More bad news about recess

Yesterday I received a message on this site from a mom in Florida. She was desperate for help in the parents’ fight to get recess into the 23 elementary schools in Orlando County without it. I wish I could say this was the first time I’d heard from a parent on this issue. And I wish I could believe it would be the last.

In a story about this fight, Superintendent Barbara Jenkins blames Common Core, saying, “A mandated 20 minute period is not appropriate for our schools at this point when teachers say they don’t have enough time to get it done.”

Shame on you, Superintendent Jenkins!

The omission of recess in the elementary schools is a clear indication that the decision makers don’t understand child development. Nor are they even remotely aware of the research — even if it’s been around for more than 100 years.
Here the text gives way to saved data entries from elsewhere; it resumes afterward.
Simulation summary

With RPBE, we obtain for interstitial O at the (114)[1-10] symmetric tilt grain boundary in C11b WSi2 (solute coverage of one atom per 0.82 nm²) (remark: not checked against measurements) a Rice-Wang change in the work of separation per solute atom (negative if embrittling) (solute at its most stable site on either fracture surface) of -2.28 eV.
With RPBE, we obtain for B at the coincidence heterointerface of Ir(111) on Si-terminated 3C-SiC(111) (0.77 nm² of interface per solute atom, surface cell ratio 4:3, relative rotation 30°, residual SiC strain 1.9% / 1.9%) (remark: the same calculation in r2SCAN missed its lab check; an idealized interface, with no sites tried inside the SiC; the conductor would break within itself first; includes a transfer of charge that parted faces wouldn't have) a Rice-Wang change in the work of separation per solute atom (negative if embrittling) (solute on the SiC fracture surface) of -0.30 eV.
With RPBE, we obtain for O at the Σ5 (001) twist boundary in face-centred cubic Rh (solute coverage of one atom per 0.72 nm²) (remark: only its sign in r2SCAN was checked against measurements) a Rice-Wang change in the work of separation per solute atom (negative if embrittling) (solute left where the cleavage finds it) of -1.86 eV.
Calculations on S substituting for Ni at the metastable form of the coincidence interface of Si-terminated NiSi2(111) with O-terminated α-quartz SiO2(0001) (0.88 nm² of interface per solute atom, surface cell ratio 7:4, relative rotation 19.1°, residual SiO2 strain 2.4% / 2.4%) with PBEsol (remark: the same calculation in r2SCAN missed its lab check; an idealized interface, with no sites tried inside the SiO2; the partner has distorted; the clean interface may be only metastable; the fracture surfaces are metastable; the conductor would break within itself first; the bare oxygen-rich face may have a lower form) yield a Rice-Wang change in the work of separation per solute atom (negative if embrittling) (solute on the NiSi2 fracture surface) of -1.44 eV.
With PBEsol, we obtain for Cd at the fcc Al Σ5 (210)[001] symmetric tilt GB (solute coverage of one atom per 0.89 nm²) (remark: only its sign in r2SCAN was checked against measurements) a Rice-Wang change in the work of separation per solute atom (negative if embrittling) (solute left where the cleavage finds it) of -0.29 eV.
With r2SCAN, we obtain for Mo-site S at the commensurate tetragonal MoSi2(110)/TiN(111) heterointerface, Ti-terminated on the TiN side (0.71 nm² of interface per solute atom, surface cell ratio 4:9, relative rotation 0.1°, residual TiN strain 0.9% / 0.6%) (remark: this method missed its lab check; an idealized interface, with no sites tried inside the TiN; the conductor would break within itself first) a Rice-Wang change in the work of separation per solute atom (negative if embrittling) (solute on the MoSi2 fracture surface) of -2.35 eV and a change in the work of separation per area (solute on the MoSi2 fracture surface) of -0.53 J/m².

First-principles data

At the r2SCAN, from the optical spectrum level, Cu64O (#38) shows a free-carrier plasma energy of 4.43 eV.
At the r2SCAN+rVV10 level, Zn3Te2Se (#9) shows a lattice thermal conductivity κa at 300 K from r2SCAN BTE calculations of 11.12 W/m·K, a phonon thermal conductivity along b at 300 K from r²SCAN Boltzmann transport calculations of 10.03 W/m·K, a lattice contribution to the c-axis thermal conductivity at 300 K from Boltzmann transport theory at the r2SCAN level of 11.31 W/m·K, a r2SCAN BTE mean free path Λ50 at 50% thermal conductivity accumulation at 300 K of 147.2 nm, a mean κ_lat at 300 K with no phonon–isotope scattering (r2SCAN phonon BTE) of 11.08 W/m·K and a relative weight of four-phonon processes in the scattering of heat-conducting phonons at 300 K (r2SCAN Boltzmann transport) of 15.0 %.
According to r²SCAN, the (021) surface of Hf3RbCs2Ge3SbO16 (#8) has a surface energy γ of 0.81 J m⁻².
At the r2SCAN+rVV10, from the Fermi surface level, Dy10Se11S3 (#10) shows a mean plasma energy ħω_p of 2.06 eV.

As far back as 1885 and 1901, the research is quite clear on this: Both children and adults learn better and more quickly when their efforts are distributed (breaks are included) than when concentrated (work is conducted in longer periods). More recently, the novelty-arousal theory has suggested that people function better when they have a change of pace. Because young children don’t process most information as effectively as older children (due to the immaturity of their nervous systems and their lack of experience), they can especially benefit from breaks.
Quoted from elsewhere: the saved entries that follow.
Within SevenNet-0 (machine-learned potential), MnSn3Te4 (Pm-3m) (remark: not the ground state) is found to have a speed of sound (longitudinal, polycrystalline) of 2.794 km/s, a polycrystalline shear wave velocity of 1.551 km/s and a Debye temperature ΘD from the average sound velocity of 163.5 K.
Within rev-vdW-DF2, hexagonal B₆N₅P (No. 187) is found to have an electron band mass of 0.09 m_e.
Within PBEsol, LuAuSn (F-43m) (at 2 GPa) is found to have a calculated VBM–CBM gap of 0.00 eV.
Within PBEsol, hexagonal Hf₃Pt (No. 194) (pressurized to 10 GPa) is found to have a relative volume change of -5.736 %.
monoclinic CaZrNi₄Ge₄ (No. 12) was studied in PET-OMat-S (machine-learned potential), where its formation enthalpy equals -0.54 eV/atom.
tetragonal platinum(II) sulfide (PtS) (No. 131) ((001)-plane biaxial strain: -2%) was studied in optB88-vdW, where its total energy per atom referenced to zero strain equals 6.742 meV atom⁻¹ and its ⟨σ∥⟩ (tension positive) equals -2.994 GPa.
hexagonal GdCuSb (No. 194) was studied in PBE, where its total magnetic moment per atom equals 2.47 Bohr magnetons per atom.
Within PBE+D3(BJ), orthorhombic SiAsCl (No. 46) is found to have a unit-cell parameter a of 5.734 angstrom, a b-axis lattice constant of 9.521 angstrom, a c-axis lattice parameter of 5.873 angstrom, a theoretical density of 2.868 g/cm³, a mean NN distance of 2.296 angstrom and a d_min(Cl–first shell) of 2.351 angstrom.
Within PBE, trigonal ordered WS₀.₇₅Se₁.₂₅ (No. 156) ((0001)-plane biaxial strain: -2%) is found to have a calculated direct gap Eg,dir of 1.567 eV.
WO3 (Pm-3m) (-1% uniaxial strain along [001]) was studied in PBEsol, where its theoretical density equals 7.031 g/cm³, its mean NN distance equals 1.895 angstrom, its d_min(W–first shell) equals 1.885 angstrom, its maximum first-shell W–neighbour separation r_max equals 1.905 angstrom and its mean strain normal to the load axis equals 0.069 %. As measured, unstrained WO3 (P21/c) has a density of 7.16 g/cm³ (specific gravity).
CaFeH3 (Pm-3m) was studied in r2SCAN, where its atomic volume equals 8.6 A^3/atom.
rhombohedral Au₅Pd (No. 155) was studied in LDA, where its formation enthalpy equals -0.03 eV/atom.
Within PBEsol, CuAu-I ordered In₀.₅Ga₀.₅As (No. 115) (+1.6% biaxial strain parallel to (001), zero out-of-plane strain) is found to have a calculated VBM–CBM gap of 0.00 eV. When In0.5Ga0.5As (alloy) is measured, the band gap is 0.8 eV (polycrystal, 100 K, direct, n = 5e16 to 2.5e18 cm-3, photoconductivity).
Within LDA, trigonal ZnCdSeTe (No. 156) is found to have a calculated direct gap Eg,dir of 0.627 eV.
2H-silver ((101̄0)-plane biaxial strain: +2.4%) was studied in PBEsol (remark: doubtful), where its total energy per atom referenced to zero strain equals 9.140 meV atom⁻¹.
2H-CuInO2 (P63/mmc) (-2.4% biaxial strain in the (0001) plane) was studied in PBEsol, where its total energy per atom referenced to zero strain equals 10.62 meV atom⁻¹ and its ⟨σ∥⟩ (tension positive) equals -4.891 GPa.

Moreover, Dr. Olga Jarrett and her colleagues determined that recess increases on-task time. They approached an urban school district with a policy against recess and received permission for two fourth-grade classes to have recess once a week so they could determine the impact on the children’s behavior on recess and non-recess days. The result was that the 43 children became more on-task and less fidgety on days when they had recess. Sixty percent of the children, including the five suffering from attention deficit disorder, worked more and/or fidgeted less on recess days. Dr. Jarrett’s research demonstrated that a 15-minute recess resulted in the children being five percent more on-task and nine percent less fidgety, which translated into 20 minutes saved during the day.

So administrators using the time excuse are serving up a bunch of nonsense.

It’s time to demand that school administrators be held accountable. If they’re going to work in a field that involves children, they should understand children. That means studying child development and becoming — and staying — acquainted with the relevant research!